3 - The messy one ... having both a VC and WFC for "Entity Declared".
    I hope it's not controversial that the text there is a bit opaque!
    While I read Tim's "Annotated XML Spec" it didn't answer my issues.

    As a starting point, consider the following simplified language
    as the basis for textual improvements (separate statements for
    the "EntityRef" and "PEReference" case would be most clear):
	
	The [parameter or general] entity name in the [parameter/general]
	entity reference must match that in a [parameter/parsed general]
	entity declaration which was previously processed."

    Clearly that has none of the qualifiers that complicate the text
    now found in the spec ... but I'll propose that they all be removed,
    and moreover that only the WFC exist.  (The more I look at the way
    this is all specified, the more confusing it gets -- often a sign
    of a need for some powerful simplification!)

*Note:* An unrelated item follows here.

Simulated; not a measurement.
{"material": "amorphous Al₀.₆Ti₀.₄O₁.₇ on 4H-SiC", "family": "amorphous insulators on GaN and silicon carbide", "design": {"channel": "4H-SiC", "host": "Al", "guest": "Ti", "share": 0.4, "nitrogen": 0}, "what": "one periodic stack of amorphous Al₀.₆Ti₀.₄O₁.₇ and 4H-SiC(0001), with two interfaces", "formula": "Al24Ti16C120H24O80Si120", "method": "Quenched from the melt with the learned potential PET-MAD, and partly relaxed in r²SCAN with the channel's inner planes held. The barriers use this stack's line-up, HSE06 edges for the channel, and dielectric-dependent PBE0 edges for the vibrating glass. The channel is two mirrored halves, whose backs are capped with hydrogen and face each other across a gap.", "check_against_measurements": {"summary": "Barriers for holes were compared with 18 photoemission values from three groups, mostly of simple oxides on GaN. A change of insulator within one group's values was 0.63 eV off, against 1.03 eV for predicting no change, but among the metal oxides alone it was hardly better than predicting no change. Barriers for electrons failed the same check (1.6 eV off, no better than no change), and oxynitrides, the interface's own dipole and the other properties are unchecked.", "properties": {"barrier for holes": {"bar": "missed, with an error in a change of 0.63 eV, where 0.5 was allowed and predicting no change gives 1.03", "least_change_taken_as_resolved": "0.65 eV"}}, "failed": {"barrier for electrons": "an error in a change of 1.63 eV, against a bar of 0.50 and 1.60 for predicting no change"}}, "known_limit": "Against 12 measured cases on GaN and SiC, ten of this method's conduction edges were within about 0.8 eV, as often high as low. MgO's was about 3 eV too low, and that of an oxide of Al and Ti 1.5 eV too high. So a change in the barrier for electrons between insulators was no better than predicting none.", "caveats": ["By our own rule, a cell is partly crystallised if its cations' strongest Bragg peak is over half a perfect crystal's. Glassy ones have 0.15 to 0.4 of it, and some lie between.", "The hybrid's gaps of these glasses can miss those of real films by about 2 eV either way. Silica's is 9.9 eV against a measured 8.9 (Afanas'ev and Stesmans, 2000), and MgO's barriers on GaN are 2.3 eV for holes and 0.1 for electrons, against a measured 1.2 and 2.8 (Supardan and colleagues, 2019)."], "why_null": "On GaN, this method put the conduction edge about 3 eV too low for MgO, and 1.5 eV too high for an oxide of Al and Ti, so it gives no barrier for electrons for insulators like those.", "against_photoemission": "This very pair wasn't compared. In the check's Al₂O₃ on 4H-SiC, the insulator's conduction edge over the channel's valence edge is 0.82 eV below one group's measured value, and the barrier for holes is 0.71 eV above one group's measured value. This design may miss by another amount.", "quench_ps": 14.1, "partly_crystallised": false, "strongest_bragg_peak_of_the_cations": 0.252, "barriers_ev": {"electrons": null, "holes": 2.727}, "r2scan_gap_at_one_k_point_ev": 1.113, "largest_force_left_ev_angstrom": 0.114, "structure_from_learned_potential": {"lattice_angstrom": [[9.228, 5.328, 0.0], [-9.228, 5.328, 0.0], [0.0, 0.0, 45.035]], "sites_fractional": [["Si", 0.9957, 0.4971, 0.6079], ["Si", 0.1665, 0.8356, 0.6097], ["Si", 0.9958, 0.002, 0.609], ["Si", 0.1644, 0.3347, 0.608], ["Si", 0.3294, 0.6665, 0.6079], ["Si", 0.3312, 0.1732, 0.6079], ["Si", 0.5018, 0.5011, 0.6081], ["Si", 0.6671, 0.8293, 0.61], ["Si", 0.4985, 0.0005, 0.6078], ["Si", 0.6659, 0.3312, 0.6088], ["Si", 0.8295, 0.6662, 0.6088], ["Si", 0.8262, 0.1605, 0.6081], ["C", 0.1631, 0.6662, 0.5945], ["C", 0.332, 0.0031, 0.5951], ["C", 0.1626, 0.1678, 0.5943], ["C", 0.3328, 0.501, 0.5947], ["C", 0.499, 0.832, 0.5956], ["C", 0.5016, 0.3349, 0.5944], ["C", 0.6649, 0.6661, 0.5939], ["C", 0.8288, 0.9968, 0.5942], ["C", 0.6639, 0.1654, 0.594], ["C", 0.8313, 0.4992, 0.595], ["C", 0.9994, 0.8348, 0.596], ["C", 0.9958, 0.3301, 0.5949], ["Si", 0.1658, 0.6667, 0.5526], ["Si", 0.333, 0.0007, 0.5529], ["Si", 0.1656, 0.1667, 0.5525], ["Si", 0.3335, 0.5004, 0.5526], ["Si", 0.5002, 0.833, 0.553], ["Si", 0.5007, 0.3337, 0.5526], ["Si", 0.6663, 0.6668, 0.5525], ["Si", 0.8323, 0.9991, 0.5526], ["Si", 0.666, 0.1663, 0.5524], ["Si", 0.8328, 0.4999, 0.5528], ["Si", 0.0, 0.8337, 0.5533], ["Si", 0.9992, 0.3324, 0.5526], ["C", 0.1667, 0.5, 0.5387], ["C", 0.3333, 0.8333, 0.5387], ["C", 0.1667, 1.0, 0.5387], ["C", 0.3333, 0.3333, 0.5387], ["C", 0.5, 0.6667, 0.5387], ["C", 0.5, 0.1667, 0.5387], ["C", 0.6667, 0.5, 0.5387], ["C", 0.8333, 0.8333, 0.5387], ["C", 0.6667, 1.0, 0.5387], ["C", 0.8333, 0.3333, 0.5387], ["C", 0.0, 0.6667, 0.5387], ["C", 0.0, 0.1667, 0.5387], ["Si", 0.1667, 0.5, 0.4967], ["Si", 0.3333, 0.8333, 0.4967], ["Si", 0.1667, 1.0, 0.4967], ["Si", 0.3333, 0.3333, 0.4967], ["Si", 0.5, 0.6667, 0.4967], ["Si", 0.5, 0.1667, 0.4967], ["Si", 0.6667, 0.5, 0.4967], ["Si", 0.8333, 0.8333, 0.4967], ["Si", 0.6667, 1.0, 0.4967], ["Si", 0.8333, 0.3333, 0.4967], ["Si", 0.0, 0.6667, 0.4967], ["Si", 0.0, 0.1667, 0.4967], ["C", 0.1667, 0.6667, 0.4827], ["C", 0.3333, 0.0, 0.4827], ["C", 0.1667, 0.1667, 0.4827], ["C", 0.3333, 0.5, 0.4827], ["C", 0.5, 0.8333, 0.4827], ["C", 0.5, 0.3333, 0.4827], ["C", 0.6667, 0.6667, 0.4827], ["C", 0.8333, 0.0, 0.4827], ["C", 0.6667, 0.1667, 0.4827], ["C", 0.8333, 0.5, 0.4827], ["C", 0.0, 0.8333, 0.4827], ["C", 0.0, 0.3333, 0.4827], ["Si", 0.1667, 0.6667, 0.4408], ["Si", 0.3333, 0.0, 0.4408], ["Si", 0.1667, 0.1667, 0.4408], ["Si", 0.3333, 0.5, 0.4408], ["Si", 0.5, 0.8333, 0.4408], ["Si", 0.5, 0.3333, 0.4408], ["Si", 0.6667, 0.6667, 0.4408], ["Si", 0.8333, 0.0, 0.4408], ["Si", 0.6667, 0.1667, 0.4408], ["Si", 0.8333, 0.5, 0.4408], ["Si", 0.0, 0.8333, 0.4408], ["Si", 0.0, 0.3333, 0.4408], ["C", 1.0, 0.5, 0.4269], ["C", 0.1667, 0.8333, 0.4269], ["C", 0.0, 0.0, 0.4269], ["C", 0.1667, 0.3333, 0.4269], ["C", 0.3333, 0.6667, 0.4269], ["C", 0.3333, 0.1667, 0.4269], ["C", 0.5, 0.5, 0.4269], ["C", 0.6667, 0.8333, 0.4269], ["C", 0.5, 1.0, 0.4269], ["C", 0.6667, 0.3333, 0.4269], ["C", 0.8333, 0.6667, 0.4269], ["C", 0.8333, 0.1667, 0.4269], ["Si", 1.0, 0.5, 0.3849], ["Si", 0.1667, 0.8333, 0.3849], ["Si", 0.0, 0.0, 0.3849], ["Si", 0.1667, 0.3333, 0.3849], ["Si", 0.3333, 0.6667, 0.3849], ["Si", 0.3333, 0.1667, 0.3849], ["Si", 0.5, 0.5, 0.3849], ["Si", 0.6667, 0.8333, 0.3849], ["Si", 0.5, 1.0, 0.3849], ["Si", 0.6667, 0.3333, 0.3849], ["Si", 0.8333, 0.6667, 0.3849], ["Si", 0.8333, 0.1667, 0.3849], ["C", 0.1667, 0.6667, 0.3709], ["C", 0.3333, 0.0, 0.3709], ["C", 0.1667, 0.1667, 0.3709], ["C", 0.3333, 0.5, 0.3709], ["C", 0.5, 0.8333, 0.3709], ["C", 0.5, 0.3333, 0.3709], ["C", 0.6667, 0.6667, 0.3709], ["C", 0.8333, 0.0, 0.3709], ["C", 0.6667, 0.1667, 0.3709], ["C", 0.8333, 0.5, 0.3709], ["C", 0.0, 0.8333, 0.3709], ["C", 0.0, 0.3333, 0.3709], ["H", 0.1667, 0.6667, 0.3471], ["H", 0.3333, 0.0, 0.3471], ["H", 0.1667, 0.1667, 0.3471], ["H", 0.3333, 0.5, 0.3471], ["H", 0.5, 0.8333, 0.3471], ["H", 0.5, 0.3333, 0.3471], ["H", 0.6667, 0.6667, 0.3471], ["H", 0.8333, 0.0, 0.3471], ["H", 0.6667, 0.1667, 0.3471], ["H", 0.8333, 0.5, 0.3471], ["H", 0.0, 0.8333, 0.3471], ["H", 0.0, 0.3333, 0.3471], ["Si", 0.0021, 0.5047, 0.0012], ["Si", 0.1688, 0.8376, 0.0018], ["Si", 0.0035, 0.0017, 0.9996], ["Si", 0.1693, 0.3386, 0.9994], ["Si", 0.337, 0.6709, 0.0005], ["Si", 0.3357, 0.1749, 0.9992], ["Si", 0.5042, 0.506, 0.9989], ["Si", 0.6671, 0.8404, 0.9984], ["Si", 0.4976, 0.002, 0.9991], ["Si", 0.669, 0.3409, 0.999], ["Si", 0.8419, 0.6733, 0.9988], ["Si", 0.8376, 0.1723, 0.9982], ["C", 0.1694, 0.6701, 0.0147], ["C", 0.3354, 0.0067, 0.014], ["C", 0.1678, 0.1712, 0.0131], ["C", 0.337, 0.5038, 0.0138], ["C", 0.501, 0.8379, 0.0139], ["C", 0.5028, 0.3384, 0.0138], ["C", 0.6724, 0.6737, 0.0121], ["C", 0.8362, 0.0046, 0.0126], ["C", 0.6678, 0.1703, 0.0118], ["C", 0.8356, 0.5044, 0.0138], ["C", 0.0024, 0.8366, 0.0148], ["C", 0.0019, 0.3372, 0.0139], ["Si", 0.1671, 0.6669, 0.0563], ["Si", 0.334, 0.0016, 0.0558], ["Si", 0.1669, 0.1676, 0.0555], ["Si", 0.3341, 0.5004, 0.0557], ["Si", 0.5002, 0.8341, 0.0557], ["Si", 0.5004, 0.3341, 0.0556], ["Si", 0.6679, 0.6681, 0.055], ["Si", 0.8337, 0.0007, 0.0551], ["Si", 0.6668, 0.1672, 0.055], ["Si", 0.8335, 0.5008, 0.0558], ["Si", 0.9998, 0.8336, 0.0562], ["Si", 0.0002, 0.3336, 0.0557], ["C", 0.1667, 0.5, 0.0698], ["C", 0.3333, 0.8333, 0.0698], ["C", 0.1667, 1.0, 0.0698], ["C", 0.3333, 0.3333, 0.0698], ["C", 0.5, 0.6667, 0.0698], ["C", 0.5, 0.1667, 0.0698], ["C", 0.6667, 0.5, 0.0698], ["C", 0.8333, 0.8333, 0.0698], ["C", 0.6667, 1.0, 0.0698], ["C", 0.8333, 0.3333, 0.0698], ["C", 0.0, 0.6667, 0.0698], ["C", 0.0, 0.1667, 0.0698], ["Si", 0.1667, 0.5, 0.1118], ["Si", 0.3333, 0.8333, 0.1118], ["Si", 0.1667, 1.0, 0.1118], ["Si", 0.3333, 0.3333, 0.1118], ["Si", 0.5, 0.6667, 0.1118], ["Si", 0.5, 0.1667, 0.1118], ["Si", 0.6667, 0.5, 0.1118], ["Si", 0.8333, 0.8333, 0.1118], ["Si", 0.6667, 1.0, 0.1118], ["Si", 0.8333, 0.3333, 0.1118], ["Si", 0.0, 0.6667, 0.1118], ["Si", 0.0, 0.1667, 0.1118], ["C", 0.1667, 0.6667, 0.1258], ["C", 0.3333, 0.0, 0.1258], ["C", 0.1667, 0.1667, 0.1258], ["C", 0.3333, 0.5, 0.1258], ["C", 0.5, 0.8333, 0.1258], ["C", 0.5, 0.3333, 0.1258], ["C", 0.6667, 0.6667, 0.1258], ["C", 0.8333, 0.0, 0.1258], ["C", 0.6667, 0.1667, 0.1258], ["C", 0.8333, 0.5, 0.1258], ["C", 0.0, 0.8333, 0.1258], ["C", 0.0, 0.3333, 0.1258], ["Si", 0.1667, 0.6667, 0.1677], ["Si", 0.3333, 0.0, 0.1677], ["Si", 0.1667, 0.1667, 0.1677], ["Si", 0.3333, 0.5, 0.1677], ["Si", 0.5, 0.8333, 0.1677], ["Si", 0.5, 0.3333, 0.1677], ["Si", 0.6667, 0.6667, 0.1677], ["Si", 0.8333, 0.0, 0.1677], ["Si", 0.6667, 0.1667, 0.1677], ["Si", 0.8333, 0.5, 0.1677], ["Si", 0.0, 0.8333, 0.1677], ["Si", 0.0, 0.3333, 0.1677], ["C", 1.0, 0.5, 0.1816], ["C", 0.1667, 0.8333, 0.1816], ["C", 0.0, 0.0, 0.1816], ["C", 0.1667, 0.3333, 0.1816], ["C", 0.3333, 0.6667, 0.1816], ["C", 0.3333, 0.1667, 0.1816], ["C", 0.5, 0.5, 0.1816], ["C", 0.6667, 0.8333, 0.1816], ["C", 0.5, 1.0, 0.1816], ["C", 0.6667, 0.3333, 0.1816], ["C", 0.8333, 0.6667, 0.1816], ["C", 0.8333, 0.1667, 0.1816], ["Si", 1.0, 0.5, 0.2236], ["Si", 0.1667, 0.8333, 0.2236], ["Si", 0.0, 0.0, 0.2236], ["Si", 0.1667, 0.3333, 0.2236], ["Si", 0.3333, 0.6667, 0.2236], ["Si", 0.3333, 0.1667, 0.2236], ["Si", 0.5, 0.5, 0.2236], ["Si", 0.6667, 0.8333, 0.2236], ["Si", 0.5, 1.0, 0.2236], ["Si", 0.6667, 0.3333, 0.2236], ["Si", 0.8333, 0.6667, 0.2236], ["Si", 0.8333, 0.1667, 0.2236], ["C", 0.1667, 0.6667, 0.2376], ["C", 0.3333, 0.0, 0.2376], ["C", 0.1667, 0.1667, 0.2376], ["C", 0.3333, 0.5, 0.2376], ["C", 0.5, 0.8333, 0.2376], ["C", 0.5, 0.3333, 0.2376], ["C", 0.6667, 0.6667, 0.2376], ["C", 0.8333, 0.0, 0.2376], ["C", 0.6667, 0.1667, 0.2376], ["C", 0.8333, 0.5, 0.2376], ["C", 0.0, 0.8333, 0.2376], ["C", 0.0, 0.3333, 0.2376], ["H", 0.1667, 0.6667, 0.2614], ["H", 0.3333, 0.0, 0.2614], ["H", 0.1667, 0.1667, 0.2614], ["H", 0.3333, 0.5, 0.2614], ["H", 0.5, 0.8333, 0.2614], ["H", 0.5, 0.3333, 0.2614], ["H", 0.6667, 0.6667, 0.2614], ["H", 0.8333, 0.0, 0.2614], ["H", 0.6667, 0.1667, 0.2614], ["H", 0.8333, 0.5, 0.2614], ["H", 0.0, 0.8333, 0.2614], ["H", 0.0, 0.3333, 0.2614], ["O", 0.1883, 0.8403, 0.6456], ["Ti", 0.8522, 0.0183, 0.672], ["O", 0.5951, 0.7781, 0.9048], ["O", 0.1947, 0.6771, 0.8582], ["O", 0.8229, 0.5842, 0.695], ["O", 0.8516, 0.605, 0.8017], ["O", 0.0129, 0.299, 0.7538], ["O", 0.6727, 0.3148, 0.6451], ["O", 0.5617, 0.4594, 0.7965], ["O", 0.475, 0.9865, 0.9626], ["O", 0.2417, 0.6132, 0.7469], ["O", 0.3728, 0.325, 0.8403], ["O", 0.2288, 0.1538, 0.7516], ["Al", 0.8836, 0.5372, 0.9373], ["O", 0.0405, 0.835, 0.8321], ["Ti", 0.3946, 0.3268, 0.7736], ["O", 0.6786, 0.1194, 0.7466], ["O", 0.5025, 0.5004, 0.6449], ["Al", 0.1922, 0.2761, 0.8324], ["O", 0.8744, 0.0278, 0.7436], ["O", 0.0326, 0.6921, 0.9164], ["Ti", 0.5449, 0.8639, 0.9307], ["O", 0.9082, 0.5676, 0.8602], ["O", 0.4939, 0.9922, 0.6448], ["Al", 0.1879, 0.702, 0.7209], ["Ti", 0.0532, 0.1382, 0.7653], ["Al", 0.8507, 0.448, 0.7871], ["O", 0.1726, 0.2223, 0.9018], ["O", 0.8147, 0.6575, 0.6443], ["O", 0.952, 0.9182, 0.9069], ["O", 0.8146, 0.3113, 0.6946], ["Al", 0.9608, 0.9454, 0.8308], ["Al", 0.1765, 0.6848, 0.898], ["O", 0.8533, 0.4723, 0.7489], ["Al", 0.5592, 0.3202, 0.8213], ["O", 0.291, 0.4913, 0.6914], ["O", 0.4263, 0.1772, 0.7981], ["Ti", 0.0259, 0.664, 0.832], ["O", 0.1496, 0.4, 0.849], ["Al", 0.3387, 0.843, 0.6619], ["O", 0.3416, 0.188, 0.9631], ["Ti", 0.4615, 0.4215, 0.8746], ["O", 0.8465, 0.1831, 0.962], ["Al", 0.6498, 0.7724, 0.8686], ["O", 0.0386, 0.5159, 0.7983], ["O", 0.087, 0.5702, 0.6932], ["Ti", 0.1855, 0.4969, 0.7794], ["Al", 0.5836, 0.4296, 0.9399], ["O", 0.5271, 0.9488, 0.7982], ["Ti", 0.8604, 0.1967, 0.7267], ["O", 0.1973, 0.3099, 0.793], ["Al", 0.2791, 0.187, 0.9266], ["O", 0.8441, 0.3777, 0.9155], ["O", 0.0118, 0.9861, 0.9636], ["Al", 0.9033, 0.4907, 0.6786], ["O", 0.9848, 0.0165, 0.7947], ["O", 0.6112, 0.3564, 0.8587], ["O", 0.4965, 0.7519, 0.8479], ["O", 0.6399, 0.5993, 0.8664], ["Al", 0.3172, 0.93, 0.9411], ["O", 0.0117, 0.5113, 0.9639], ["O", 0.8242, 0.914, 0.8573], ["O", 0.9821, 0.0168, 0.6447], ["Ti", 0.3835, 0.1513, 0.725], ["Al", 0.7089, 0.6393, 0.7899], ["O", 0.177, 0.3607, 0.6448], ["Al", 0.517, 0.7852,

    (a) Consider this example:

	<!DOCTYPE root [ <!ELEMENT root EMPTY> %undeclared-pe; ]>
	<root/>

    One reading of the VC and WFC noted above is that neither one of
    them applies (so many qualifiers!) and that such a document is
    well formed and valid.  I don't think that should be; I think
    that such a document should clearly not be well formed.

    If it's intended that this violate either the VC or WFC, rewriting
    is needed to make this quite clear!  Bulleted lists are used
    elsewhere in the spec for such complex cases, and would help here
    (surely one of the most complex sets of qualifiers in this spec).


    (b) One "gotcha" in the simplification above is that the current
    WFC says that PEs must be declared before use ... even though the
    notation to the side of the construct implies that the WFC does
    not apply to PE references.  That seems like a copy/paste bug,
    in that it appears to turn all refs to undeclared PEs into
    WFC issues despite the existence of the VC.  (That is, undeclared
    PEs become fatal WF-ness errors!!)

    Related, the VC applies to the general entity reference syntax,
    and the qualifications to the WFC make the VC apply in the common
    case of an entity declared in an external PE ... refs to undeclared
    parsed general entities become (recoverable) VC errors!!  (Unless
    an interaction with the standalone declaration kicks in; see next.)

    Those results are counterintuitive, but are supported by the spec.


    (c) Another "gotcha" in that simplification is interaction with
    the "Standalone Document Declaration" VC.  In the case of a
    document which is invalid because it's declared as standalone,
    yet which still refers to an externally declared entity, the
    qualifications in the WFC say this should be upgraded to become
    a violation of this WFC.

    I think that the intent of the standalone decl was to facilitate
    safe processing of documents when ignoring external PEs, but the
    same case (undeclared externally defined entity) is discussed
    variously as a WFC error, or a violation of either of two VCs.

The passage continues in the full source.